00:1c.0 PCI bridge: Intel Corporation Sunrise Point-LP PCI Express Root Port #1 (rev f1)
00:1c.4 PCI bridge: Intel Corporation Sunrise Point-LP PCI Express Root Port #5 (rev f1)
00:1c.5 PCI bridge: Intel Corporation Sunrise Point-LP PCI Express Root Port #6 (rev f1)
00:1d.0 PCI bridge: Intel Corporation Sunrise Point-LP PCI Express Root Port #9 (rev f1)

Commands sudo lspci -v and sudo lspci -v give me some more info. I see no difference between this bridge and the three others. There is this line:
Interrupt: pin A routed to IRQ 123
that mentions the same interrupt number I also saw in the process name in top, the process reporting program: irq/123-aerdrv.
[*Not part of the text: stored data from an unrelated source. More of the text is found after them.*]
Simulation summary

1. BaTeS<sub>2</sub> (Imm2): r2SCAN+rVV10 centroid of the occupied S 3p PDOS (E<sub>VBM</sub> = 0) -2.81 eV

First-principles data

Ba2CaPbO in P4/mmm | PBE | formation enthalpy: -1.36 eV per atom
rhombohedral Ga2NP(11-20) surface in R3m, 5.3 Å thick film | PBEsol | calculated band gap: 0.68 eV
rhombohedral ordered Hf0.75Ti0.25C(11-20) surface in R-3m, 4.8 Å thick film | LDA | work function Φ: 3.99 eV
orthorhombic ordered GaSb0.5As0.5 in Pmm2, point defect Ge_Sb, -0.8% biaxial strain in the (100) plane (cubic {110}), 25% Ge substitution | PBEsol | lattice constant a: 4.144 angstrom | lattice constant b: 4.132 angstrom | lattice parameter c: 5.854 angstrom | average distance from the impurity site to the 4 nearest atoms: 2.451 angstrom | atomic volume change ΔΩ/Ω_0: -1.625 %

If perhaps Hewlett-Packard could have fixed the problem, by a firmware update or some­thing, it seems they don’t even try. They don’t take the problem seriously. In an HP Community forum, I found this reaction by an HP employee nicknamed A4Apollo. Quote:

HP does not support dual boot options unless the unit has been shipped with two operating systems.
   
You have to contact Linux support for more assistance.

Solution (phase 2)

Various places on the internet can be found where solutions are described, (like here, for example) basically variants of the same thing. Not really solutions maybe, but work­arounds. Those helped me in the past. They didn’t help me this time. But see the next chapter. So I deliberately numbered that one number 1, because chronologically, I had to apply that first. But I learned about it last.
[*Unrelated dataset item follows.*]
DFT results

Ta0.63Zr0.37 metallic glass by r²SCAN (remark: a learned potential made the glass; some cells are partly ordered; not converged) => Seebeck coefficient S at 300 K 3.3 uV/K
a-Sn0.69Zn0.25Ga0.06O1.72 by r2SCAN+rVV10 (remark: a learned potential made the glass) => mean Born effective charge of gallium 3.20 e, mean Born effective charge of oxygen -2.08 e, mean Born effective charge of tin 4.08 e, mean Born effective charge of zinc 2.24 e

Those solutions I found on the internet entail that you edit the file /etc/default/grub . Where there is a line like:
GRUB_CMDLINE_LINUX_DEFAULT="quiet splash"
you change it to:
GRUB_CMDLINE_LINUX_DEFAULT="quiet splash pci=noaer"
Or if it isn’t there, add it. Then you run update-grub (which is sometimes called update-grub2; and Alpine Linux doesn’t have this), which, using grub-mkconfig and os-prober, generates a new /boot/grub/grub.cfg. That controls the menu that the grub bootloader presents to the user, and the parameter pci=noaer will be passed to the Linux kernel.

This setting noaer means ‘No Advanced Error Reporting’. It doesn’t really solve the problem, the errors (which are automatically corrected) are still happening, only they are no longer reported, so no longer logged, and no disk space is eaten up.

Some also suggest the setting pci=nomsi instead, which disables the MSI or Message Signalled Interrupts. Does it have consequences? It means interrupts should be done in a more traditional and old-fashioned manner? Does that always work correctly with all modern hardware? I don’t know. Some also mentioned pci=nommconf to disable Memory-Mapped PCI Configuration Space. No idea what that does.

Just pci=noaer worked for me.

Solution (phase 1)

The previous chapter, which I numbered number 2, may help to understand this one.

The problem with the grub file edits is that they become effective only after a reboot. And when you reboot a Linux live session (i.e. without having installed anything to hard disk yet), the live stick will reinstate its own settings, so you have the interrupt looping problem yet again.

The solution I suddenly thought of (the evening of 19 March, I wish the idea had come up earlier!): In the grub menu that the booted ISO, or Ventoy, or wherever it comes from, presents to you, press the letter e! That's e for edit. Then you can add pci=noaer there, just before the live session starts! And the looping and logging problem will be gone!

This allowed me to finally install Linux Mint 21.1 Vera on my HP Pavilion x360 laptop. Then I still had to edit /etc/default/grub, run update-grub, and reboot, as described earlier, to make the solution permanent. I felt so relieved!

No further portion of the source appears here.